In the entire history of our country, there have been 168 filibusters against nominations. So for 230 years, half of them were accomplished. In the last four and a half years, with Obama as president, the other half. In the history of our country, 23 district court judges have been filibustered. Two hundred and thirty years, 20. I'm sorry, 230 years, three, four and a half years, 20.

Under President Obama, even consensus judicial nominees have been forced to wait an average 100 days longer for confirmation than President Bush. We have one nominee who deals with making sure the water we drink, the air we breathe is pure. He's been waiting almost 890 days because they don't like the agency, that (INAUDIBLE) Environmental Protection Agency.

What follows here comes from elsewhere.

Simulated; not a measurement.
{"formula": "Ba7SiO4(BO3)3Br", "space_group": "P6_3mc", "property": "relaxed structure and formation energy", "method": {"name": "r²SCAN", "program": "dft", "known_error": "On oxides and halides in our tests, it missed measured formation enthalpies by 0.07 eV per atom and volumes by 1% on average. Its competing phases and elements may have used any of our builds. Put on one zero, their energies agreed within 0.13 meV per atom in nine of ten, but about one magnetic run in fifty ended in another state."}, "notes": ["A learned potential took the relaxation's first steps, and DFT finished it. No distortion of lower symmetry was looked for, except any that an order of spins or orbitals brings, so the crystal may be unstable against one.", "The hull is built from a list of measured and predicted phases of these elements, in the same method. Most of those were relaxed by a learned potential and then loosely by DFT, which in a few left the potential's cell as it was.", "A label such as Ba1 counts that element's sites, in the structure's order.", "Our list of phases has no other structure of this formula, so none was compared.", "The gap in r²SCAN is typically 20 to 30% too narrow, by our tests."], "structure": {"cell": {"a": 11.351, "c": 7.354}, "sites": [["Ba", "2b", "1/3", "2/3", 0], ["Ba", "6c", 0.1486, 0.8514, 0.3024], ["Ba", "6c", 0.4739, 0.5261, 0.6449], ["Si", "2b", "1/3", "2/3", 0.4097], ["B", "6c", 0.1853, 0.8147, 0.8497], ["O", "2b", "1/3", "2/3", 0.6313], ["O", "6c", 0.1653, 0.8347, 0.6716], ["O", "6c", 0.4102, 0.5898, 0.3261], ["O", "12d", 0.0934, 0.396, 0.9424], ["Br", "2a", 0, 0, 0.0201]], "relaxed_in": "r²SCAN", "before_relaxation": {"source": "a measured one from the Crystallography Open Database", "space_group": "P6_3mc", "cell": {"a": 11.279, "c": 7.324}, "sites": [["Ba", "2b", "1/3", "2/3", 0], ["Ba", "6c", 0.1449, 0.8551, 0.2955], ["Ba", "6c", 0.4743, 0.5257, 0.6405], ["Si", "2b", "1/3", "2/3", 0.4087], ["B", "6c", 0.183, 0.817, 0.8495], ["O", "2b", "1/3", "2/3", 0.6305], ["O", "6c", 0.1595, 0.8405, 0.6755], ["O", "6c", 0.4085, 0.5915, 0.3255], ["O", "12d", 0.093, 0.3972, 0.9385], ["Br", "2a", 0, 0, 0.0193]]}}, "values": {"formation_energy_eV_per_atom": -3.074, "energy_above_hull_meV_per_atom": 4, "cohesive_energy_eV_per_atom": 6.1, "band_gap_eV": 4.99, "gap_is_direct": true, "least_direct_gap_eV": 4.99, "density_g_per_cm3": 5.3, "volume_Å3_per_atom": 16.41, "magnetic_order": "none", "dimensions_of_bonding": 3, "is_polar": true, "nearest_neighbours_Å": {"B–O": 1.37, "Si–O": 1.63, "Ba–O": 2.64, "Ba–Br": 3.33}, "neighbours": {"Ba1": "10 O (1 at 2.71, 3 at 2.83 and 6 at 2.94 Å)", "Ba2": "9 O at 2.74 to 3.24 Å and 2 Br at 3.33 and 3.58 Å", "Ba3": "9 O at 2.64 to 3.08 Å", "Si": "4 O at 1.63 Å [SiO₄ tetrahedron]", "B": "3 O (1 at 1.37 and 2 at 1.39 Å)", "O1": "1 Si at 1.63 Å and 4 Ba (1 at 2.71 and 3 at 2.77 Å)", "O2": "1 B at 1.37 Å and 5 Ba (1 at 2.74, 2 at 3.08 and 2 at 3.24 Å)", "O3": "1 Si at 1.63 Å and 5 Ba at 2.64 to 3.17 Å", "O4": "1 B at 1.39 Å and 5 Ba at 2.68 to 3.06 Å", "Br": "6 Ba (3 at 3.33 and 3 at 3.58 Å)"}, "shortest_distances_of_other_pairs_Å": {"Ba–Si": 3.01, "Ba–B": 3.11, "Ba–Ba": 3.8}, "lowest_mixture_of_other_formulas": [{"formula": "Ba5(BO3)3Br", "space_group": "C222_1", "share_of_atoms": 0.72, "formation_energy_eV_per_atom": -3.005, "structure_is_from": "the Materials Project"}, {"formula": "Ba2SiO4", "space_group": "Pnma", "share_of_atoms": 0.28, "formation_energy_eV_per_atom": -3.263, "structure_is_from": "the Materials Project"}], "energy_above_that_mixture_meV_per_atom": 4}, "measured": ["Measured at an unlisted temperature: a = 11.279 Å and c = 7.324 Å (Lin et al., Journal of Materials Chemistry C, 2014; COD 7233715). The relaxed volume is 1.7% larger. In the measured cell, the relaxed fractional coordinates put every atom within 0.13 Å of its measured place.", "Measured: volume 16.14 Å³/atom (296 K, diffraction)."], "notes_on_the_results": {"notes": ["Through its 10 O, Ba1 shares faces with 9 Ba and 1 Si, edges with 3 B, and corners with 9 Ba and 1 Si. Through its 9 O and 2 Br, Ba2 shares faces with 11 Ba, edges with 1 Si and 3 B, and corners with 10 Ba and 1 B. Through its 9 O, Ba3 shares faces with 8 Ba, edges with 2 Ba, 1 Si and 2 B, and corners with 5 Ba, 1 Si and 2 B. Through its 4 O, Si shares a face with 1 Ba, edges with 6 Ba, and corners with 4 Ba. Through its 3 O, B shares edges with 6 Ba, and corners with 3 Ba.", "The formation energy is relative to bcc Ba, diamond Si, α-rhombohedral B, O₂ molecules and solid Br₂.", "The relaxed crystal is itself among the listed phases, and the Materials Project or the COD lists a sample in its space group.", "No moments survive from a start with parallel spins.", "The band gap is direct, at Γ."]}, "run_times": {"relaxation_and_ground_state": ["The learned potential PET-MAD, first guess at the structure, which DFT may not use (50 atoms): 16 s on 4 vCPUs (AMD EPYC).", "r²SCAN single point (50 atoms, 12 k-points, spin-polarised): 35 s on 4 vCPUs (AMD EPYC).", "r²SCAN single point (50 atoms, 80 k-points): 24 s on 16 vCPUs (AMD EPYC).", "r²SCAN relaxation (50 atoms, 12 k-points, 5 steps): 15 s on 16 vCPUs (AMD EPYC).", "r²SCAN single point with band energies (50 atoms, 12 k-points, bands at 24 k-points): 21 s on 16 vCPUs (AMD EPYC).", "r²SCAN single point with band energies (50 atoms, 12 k-points, bands at 3 k-points): 30 s on 4 vCPUs (AMD EPYC).", "Together these used 21 vCPU-minutes."]}}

It's an undeniable fact the obstruction we've seen this (ph) year is something altogether new and very, very different. So this is not just about Republicans versus Democrats. It's about doing what is right for this institution to evolve and remain responsive to the needs our country has. And we have not been doing that.

The status quo of middle - of this gridlock has guaranteed that the middle class gets no attention whatsoever. So the most important distinction today is between those who are willing to solve this problem and those who defend the status quo. How can anyone in good conscience defend the status quo? And for people to stand and say we are -- you're breaking the rules to change the rules. Since 1977, the rules have been changed 38 times -- 18 times, sorry. I'm sorry about that. I got my numbers mixed up. Rules are changed all the time. Senator Byrd, the master of the Senate number two, he went forward and changed the rules a lot of times. We've changed the rules here. We've done it, just in recent years. But today's vote we declared we're on the side of the problem solvers, and that's really true.

It's simple fairness. The changes that we made today will apply equally to both parties. When Republicans are in power, these changes will apply to them as well. That's simple fairness. And it's something both sides should be willing to live with to make Washington work again. And that also is simple fairness.

You know the Republicans are defending what's going on here. How can you do that? The D.C. Circuit, you know, they -- I got -- last night I got a call from one of my Republican friends saying, Harry, we've got a deal for you. I'm anxious to listen.